British politicians from all parties have condemned the “profoundly shocking” scenes of President Donald Trump supporters storming the US Capitol in Washington DC.
Amid violent clashes with police, protesters breached barricades and were able to enter the building on Capitol Hill on Wednesday.
Mr Trump had previously urged his supporters to travel to Washington to protest over Congress’ formal approval of Joe Biden’s victory in the November presidential election.
Both chambers of Congress were forced into an abrupt recess by the protests as they were debating the Electoral College vote that gave Mr Biden the presidency.
Scotland’s First Minister Nicola Sturgeon tweeted that the scenes from the Capitol were “utterly horrifying”.
She added: “Solidarity with those in (the United States) on the side of democracy and the peaceful and constitutional transfer of power. Shame on those who have incited this attack on democracy.”
Shadow Secretary of State for International Trade Emily Thornberry described the scenes in Washington as “profoundly shocking”.
She tweeted: “Profoundly shocking scenes in the Capitol tonight.
“Listening to Republican Congressman Kinzinger saying ‘if this was Belarus we’d be calling it a coup attempt’. ‘The guard rails will hold’. ‘The President is guilty of cowardice – he should accept that he’s lost’.”
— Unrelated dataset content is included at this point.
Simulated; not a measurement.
{"formula": "Ce2PuZrN4", "space_group": "P2/m", "property": "relaxed structure and formation energy", "method": {"name": "r²SCAN", "program": "dft", "known_error": "On compounds of Pa to Cm in our tests, with or without rVV10, it missed over 50 measured formation enthalpies by 0.07 to 0.08 eV per atom and 147 volumes by 2.2% on average."}, "notes": ["A learned potential took the relaxation's first steps, and DFT finished it. No distortion of lower symmetry was looked for, except any that an order of spins or orbitals brings, so the crystal may be unstable against one.", "The values with spin–orbit coupling rest on a further run, with no atom moved and the spins started along c. All the others leave it out. With Pa to Cm we haven't tested the coupling's effect on the formation energy against measurement, and it can differ much between functionals and between programs.", "The hull is built from a list of measured and predicted phases of these elements, in the same method. Most of those were relaxed by a learned potential and then loosely by DFT, which in a few left the potential's cell as it was.", "In our tests the cohesive energies of 22 transition metals missed by 0.4 eV per atom on average, and a compound carries its elements' errors in proportion.", "In our tests the cohesive energies of Th to Cm missed by up to 1 eV per atom.", "The density takes Pu's mass number as 244.", "The states at the Fermi level are averaged over about 0.1 eV.", "A label such as Ce1 counts that element's sites, in the structure's order.", "Our list of phases has no other structure of this formula, so none was compared.", "r²SCAN leaves the 4f electron of trivalent Ce at the Fermi level, which can make an insulator a metal. A partly filled 4f shell has several states in r²SCAN, and a calculation can end in one that is up to 0.1 eV per atom above the lowest.", "A partly filled 5f shell has several states in r²SCAN, and a calculation can end in one that is up to 0.1 eV per atom above the lowest, with another gap and another ranking of the magnetic orders. In our tests, r²SCAN's volumes for metals with moments on plutonium ran from 6% too small to 10% too large.", "The moments on plutonium are the spins alone, without the orbital moment, which opposes the spin and is usually as large or larger. The real moments on plutonium, and their order, may be quite different, and in many such metals they vanish. With five 5f electrons plutonium's real moment is about 1 μB at most, and with six it is zero, so a larger spin here doesn't mean a larger real moment.", "Plutonium has no stable isotope, so this crystal is radioactive.", "DFT can miss strong correlation in the 5f bands of plutonium, so the real states at the Fermi level may be quite different.", "r²SCAN can give a metal moments that are too large, or that the real one lacks, and can choose the wrong order.", "The moment on Ce is the spin alone, without the orbital moment, which opposes the spin and is usually larger."], "caution": "Some of these results are doubtful; see the notes after them.", "structure": {"cell": {"a": 6.019, "b": 3.432, "c": 6.034, "beta": 108.76}, "sites": [["Ce", "1a", 0, 0, 0], ["Ce", "1e", 0.5, 0.5, 0], ["Pu", "1f", 0, 0.5, 0.5], ["Zr", "1g", 0.5, 0, 0.5], ["N", "2m", 0.2641, 0, 0.7312], ["N", "2n", 0.2747, 0.5, 0.2771]], "relaxed_in": "r²SCAN", "before_relaxation": {"source": "a calculated one from the Alexandria database", "space_group": "P2/m", "cell": {"a": 5.964, "b": 3.444, "c": 6.036, "beta": 109.09}, "sites": [["Ce", "1a", 0, 0, 0], ["Ce", "1e", 0.5, 0.5, 0], ["Pu", "1f", 0, 0.5, 0.5], ["Zr", "1g", 0.5, 0, 0.5], ["N", "2m", 0.2527, 0, 0.7293], ["N", "2n", 0.2651, 0.5, 0.2723]]}}, "values": {"formation_energy_eV_per_atom": -1.743, "energy_above_hull_meV_per_atom": 29, "cohesive_energy_eV_per_atom": 6.25, "band_gap_eV": 0.0, "states_at_fermi_level_per_eV_per_atom": 0.59, "unenhanced_sommerfeld_coefficient_mJ_per_K2_per_mol_of_atoms": 1.39, "density_g_per_cm3": 9.45, "volume_Å3_per_atom": 14.75, "magnetic_order": "antiferromagnetic", "kind_of_order_is_decided_in_this_method": true, "net_moment_μB_per_formula_unit": 0.0, "formation_energy_with_spin_orbit_eV_per_atom": -1.754, "band_gap_with_spin_orbit_eV": 0.0, "states_at_fermi_level_with_spin_orbit_per_eV_per_atom": 0.65, "dimensions_of_bonding": 3, "is_polar": false, "nearest_neighbours_Å": {"Zr–N": 2.29, "Pu–N": 2.44, "Ce–N": 2.47}, "neighbours": {"Ce1": "6 N (4 at 2.59 and 2 at 2.61 Å), 6 Ce (2 at 3.43 and 4 at 3.46 Å), 4 Pu at 3.47 Å and 2 Zr at 3.51 Å [CeN₆ octahedron, angles 83 to 97°]", "Ce2": "6 N at 2.47 Å, 6 Ce (2 at 3.43 and 4 at 3.46 Å), 4 Zr at 3.47 Å and 2 Pu at 3.51 Å [CeN₆ octahedron, angles 83 to 97°]", "Pu": "6 N (2 at 2.44 and 4 at 2.45 Å), 2 Pu at 3.43 Å, 4 Zr at 3.46 Å and 6 Ce (4 at 3.47 and 2 at 3.51 Å) [PuN₆ octahedron, angles 83 to 97°]", "Zr": "6 N (2 at 2.29 and 4 at 2.33 Å), 2 Zr at 3.43 Å, 4 Pu at 3.46 Å and 6 Ce (4 at 3.47 and 2 at 3.51 Å) [ZrN₆ octahedron, angles 85 to 95°]", "N1": "1 Zr at 2.29 Å, 2 Pu at 2.45 Å and 3 Ce (2 at 2.47 and 1 at 2.61 Å)", "N2": "2 Zr at 2.33 Å, 1 Pu at 2.44 Å and 3 Ce (1 at 2.47 and 2 at 2.59 Å)"}, "lowest_mixture_of_other_formulas": [{"formula": "CeN", "space_group": "Fm-3m", "share_of_atoms": 0.5, "formation_energy_eV_per_atom": -1.7, "structure_is_from": "the Materials Project"}, {"formula": "PuZrN2", "space_group": "R-3m", "share_of_atoms": 0.5, "formation_energy_eV_per_atom": -1.845, "structure_is_by_analogy": true}], "energy_above_that_mixture_meV_per_atom": 29}, "notes_on_the_results": {"notes": ["Through its 6 N, Ce1 shares edges with 6 Ce, 4 Pu and 2 Zr, and corners with 6 Zr. Through its 6 N, Ce2 shares edges with 6 Ce, 2 Pu and 4 Zr, and corners with 6 Pu. Through its 6 N, Pu shares edges with 6 Ce, 2 Pu and 4 Zr, and corners with 6 Ce. Through its 6 N, Zr shares edges with 6 Ce, 4 Pu and 2 Zr, and corners with 6 Ce.", "The formation energy is relative to fcc Ce, distorted δ-Pu (not its usual form, antiferromagnetic in r²SCAN, unlike the real metal), ω-Zr (lower in r²SCAN than its usual form) and N₂ molecules.", "In its magnetic order, a distortion shifts atoms by up to 0.01 Å, which is averaged out in the structure that is given."]}, "run_times": {"relaxation_and_ground_state": ["The learned potential PET-OMat, first guess at the structure, which DFT may not use (8 atoms): 10 s on 4 vCPUs (Intel Xeon).", "r²SCAN single point, 9 runs (8 atoms, spin-polarised): from 68 s (80 k-points) to 2.8 min (250 k-points, light settings) on 4 vCPUs (Intel Xeon), summing to 15 min.", "r²SCAN single point, 13 runs (spin-polarised): from 40 s to 3.5 min (both of those: 16 atoms, 120 k-points, light settings) on 16 vCPUs, summing to 20 min.", "r²SCAN relaxation, 3 runs (spin-polarised, 8 steps): from 2.1 min (8 atoms, 336 k-points) to 17 min (16 atoms, 168 k-points) on 16 vCPUs, summing to 22 min.", "r²SCAN single point with band energies (16 atoms, 336 k-points, bands at 270 k-points, spin-polarised): 3.8 min on 16 vCPUs (Intel Xeon).", "r²SCAN single point with density of states (16 atoms, 72 k-points, 576-point k-mesh for the density of states, spin-polarised): 32 s on 16 vCPUs (AMD EPYC).", "r²SCAN+SOC single point with density of states (16 atoms, 72 k-points, 576-point k-mesh for the density of states): 10 min on 16 vCPUs (Intel Xeon).", "Together these used 16 vCPU-hours."]}}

Lisa Nandy, Labour’s shadow foreign secretary, commented: “Terrible scenes from the USA.
“This is the legacy of a politics of hate that pits people against each other and threatens the foundations of democracy.
“We must stand firm with legislators under attack and the American people who have the right to choose their own destiny.”
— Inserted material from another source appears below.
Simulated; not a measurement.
{"formula": "BaF2", "space_group": "Fm-3m", "property": "point defect", "of": {"defect": "F vacancy"}, "method": {"name": "HSE06 supercell at one k-point, with the atoms held where r²SCAN left them after a search in PBEsol, and corrected for its size", "program": "VASP 6.6.1, with our DFT code for the band gap and the permittivities, and pydefect 0.10.1 for the correction", "known_error": "Seven anion vacancies' levels were 0.5 eV from measured ones on average."}, "notes": ["Charges from +1 to −1 were calculated, in a supercell of 48 atoms whose images lie 10.7 Å apart. There, at one mean-value k-point, away from Γ, VASP relaxed six defect structures with PBEsol, and then, with r²SCAN, the best at each charge that the defect held. A relaxation stops, often at its first step in the second functional, once it is predicted to gain under 4 meV more in the first or 8 meV in the second, and that gain is counted. One that runs out of steps may have up to 50 meV left. The size correction (after Kumagai and Oba) uses a static permittivity of 7.7.", "The remaining notes are on the crystal's structure and ground state.", "The gap of a halide in r²SCAN is typically 25 to 35% too narrow, by our tests."], "caution": "Some of these results are doubtful; see the notes after them.", "structure": {"cell": {"a": 6.194}, "sites": [["Ba", "4a", 0, 0, 0], ["F", "8c", 0.25, 0.25, 0.25]], "relaxed_in": "r²SCAN", "starting_structure": "a measured one from the Crystallography Open Database"}, "values": {"host_band_gap_eV": 8.77, "stable_charges": [1, 0, -1], "transition_levels": [{"charges": "+1/0", "above_valence_band_eV": 7.04, "below_conduction_band_eV": 1.72}, {"charges": "0/-1", "above_valence_band_eV": 8.36, "below_conduction_band_eV": 0.4}]}, "ground_state": {"method": "r²SCAN", "program": "our DFT code", "energy_above_hull_meV_per_atom": 0, "magnetic_order": "none"}, "notes_on_the_results": {"notes": ["VASP then ran HSE06 on three of the defect's structures and on the perfect cell, with the atoms held. Those are the states that were stable in r²SCAN or might become so, and the hybrid hasn't tested any other charge. The valence-band top is the perfect cell's highest level, moved by r²SCAN's step from its k-point to the true top, and the gap of 8.8 eV is HSE06's by our DFT code.", "As the Fermi level rises through the gap, the defect's charge goes from +1 to 0, then −1. (+1/0) lies 7.04 eV above the valence-band top and 1.72 eV below the conduction-band bottom. (0/−1) lies 8.36 eV above the valence-band top and 0.40 eV below the conduction-band bottom.", "Counting from the valence-band top, the study from r²SCAN's energies, in the same gap, has (+1/0) at 6.89 eV; (0/−1) at 8.34 eV.", "At a charge of +1, its 4 nearest Ba (at first 2.68 Å away) move about 0.2 Å outwards, and its 6 nearest F (at first 3.10 Å away) move about 0.2 Å inwards. At a charge of 0, with one unpaired electron and 84% of the atoms' spin on four Ba, its 4 nearest Ba (at first 2.68 Å away) move by under 0.05 Å on average, and its 6 nearest F (at first 3.10 Å away) move by under 0.05 Å on average. At a charge of −1, its 4 nearest Ba (at first 2.68 Å away) move about 0.05 Å inwards, and its 6 nearest F (at first 3.10 Å away) move about 0.05 Å outwards.", "HSE06 often makes so wide a gap too narrow, by a few tenths of an eV or, in the widest, by over 2 eV, so levels may lie further from one edge or both than is given, and one just inside the true gap may be missed."]}, "run_times": {"this_property": ["Our DFT code, r²SCAN single point (3 atoms, 6×6×6 k-mesh): 4 s on 4 vCPUs (AMD EPYC).", "Our DFT code, HSE06 single point with band energies (3 atoms, 5×5×5 k-mesh, bands at 2 k-points): 8 s on 16 vCPUs (AMD EPYC).", "Our DFT code, r²SCAN single point with band energies (3 atoms, 7×7×7 k-mesh, bands at 4 k-points): 4 s on 4 vCPUs (AMD EPYC).", "Our DFT code, r²SCAN DFPT Γ-point phonons, permittivity and Born charges with their ground state (3 atoms, 6×6×6 k-mesh, further k-points of its own for the field's response): 9 s on 4 vCPUs (AMD EPYC).", "pydefect, finite-size charge corrections, 7 runs: 2 to 3 s each on 4 vCPUs (AMD EPYC), summing to 18 s.", "Its runs, timed or not, include those on the perfect crystal, and the semilocal search for the defect's structures."]}}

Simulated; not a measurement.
{"formula": "Ba4MgAu", "space_group": "P2_1/m", "property": "orbital make-up of the electronic states", "method": {"name": "r²SCAN, with Löwdin's projections of the states", "program": "our DFT code", "known_error": "In our tests on 61 crystals, our DFT code and VASP agreed within 0.05 eV on a centre and 1 point on a share nine times in ten, but another choice of orbitals often changes a share by 10 to 60% of itself, and typically moves a centre by 0.1 eV, or by 0.3 for an early metal's d and 0.7 for a metal's p."}, "notes": ["Our DFT code projects the states on free atoms' orbitals, made orthogonal by Löwdin's method, and our own script averages over energy, so counts and shares are approximate.", "The values leave out spin–orbit coupling."], "caution": "Some of these results are doubtful; see the notes after them.", "structure": {"cell": {"a": 6.588, "b": 8.951, "c": 9.599, "beta": 101.66}, "sites": [["Ba", "2e", 0.1144, 0.25, 0.0557], ["Ba", "2e", 0.7751, 0.25, 0.6396], ["Ba", "4f", 0.3397, 0.5203, 0.7595], ["Mg", "2e", 0.2204, 0.25, 0.4328], ["Au", "2e", 0.5968, 0.25, 0.9563]], "relaxed_in": "r²SCAN", "starting_structure": "a calculated one from the Alexandria database"}, "values": {"filled_shells": null, "shares_at_the_fermi_level_percent": null}, "ground_state": {"method": "r²SCAN", "program": "our DFT code", "energy_above_hull_meV_per_atom": 58, "magnetic_order": "ferromagnetic", "kind_of_order_is_decided_in_this_method": false}, "notes_on_the_results": {"notes": ["A run for this analysis departs from the ground state's: a moment differs by 0.61 μB. So one of the two isn't converged, or they are in different states. For that reason its figures, which follow, don't count as the crystal's values. Filled states per atom, of the shells that this analysis covers, with their centre, and in brackets their mean energies around the 10% and the 90% mark: Ba 5p, 6.0 electrons at −14.57 eV (−14.84 to −14.35); Au 5d, 9.8 electrons at −4.67 eV (−4.77 to −4.57). Energies are from the Fermi level, and states are counted down to −12 eV, or −17 for Ba 5p. A shell may have gaps between its marks, and a little weight in a distant band can pull either one far out.", "A run for this analysis departs from the ground state's: a moment differs by 0.61 μB. So one of the two isn't converged, or they are in different states. For that reason its figures, which follow, don't count as the crystal's values. States at the Fermi level, per eV and per atom of each element: Ba 5d 1.121 and Au 5d 0.046. So the states there are 76% Ba 5d, 1% Au 5d and 24% in other orbitals. The d shell of Ba is wide enough to take in part of its neighbours' states, so its share can be too high. All the states, of both spins, per eV and atom: 0.987 at the Fermi level. Below it they average 1.140 over 0.3 eV and 0.778 over 1.5 eV, and above it 1.342 and 1.321. Within 1.5 eV of the Fermi level, and averaged over about 0.1 eV, that density is highest (1.59) at +1.25 eV. Unaveraged, it is under 0.002, as in a gap or a very light band, from about −2.48 to −1.48 eV.", "The remaining notes are on the crystal's structure and ground state.", "The magnetic order is undecided, since a rougher run with opposed spins, which are slight within the atomic spheres, ended near or below parallel spins and wasn't followed up. DFT often gives a metal weak moments that the real one lacks, so this one's may not be real."]}, "run_times": {"this_property": ["Our DFT code, r²SCAN single point with density of states, 6 runs (12 atoms, 560-point k-mesh for the density of states, spin-polarised): from 5.9 min (96 k-points) to 15 min (324 k-points) on 16 vCPUs (AMD EPYC), summing to 54 min.", "Our DFT code, r²SCAN single point with density of states, 2 runs (12 atoms, 324 k-points, 560-point k-mesh for the density of states, spin-polarised): 7.8 min each on 32 vCPUs (AMD EPYC).", "Together these used 23 vCPU-hours.", "Of these, the runs added for the analysis of the shells (methods run: r²SCAN) used 12 vCPU-hours.", "Of these, the runs added for the analysis of the Fermi level (methods run: r²SCAN) used 11 vCPU-hours.", "A calculation may also rest on runs that weren't added for it."]}}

Layla Moran, foreign affairs spokeswoman for the Liberal Democrats, said the Prime Minister should condemn the Trump supporters.
She said: “The scenes coming out of Washington tonight are an attack on democracy.
“Liberal Democrats call on Boris Johnson to condemn the violent actions of President Trump’s supporters breaking into the Capitol.
“An attack on democracy anywhere is an attack on democracy everywhere.”
Labour MP David Lammy described Donald Trump as “an enemy of democracy”.
He tweeted: “Donald Trump is an enemy of democracy. Every British politician who failed to condemn his actions after the presidential election should issue an apology tonight.”
Meanwhile, the mayor of Greater Manchester Andy Burnham tweeted: “Any UK politician who gave Trump the time of day should be ashamed right now.”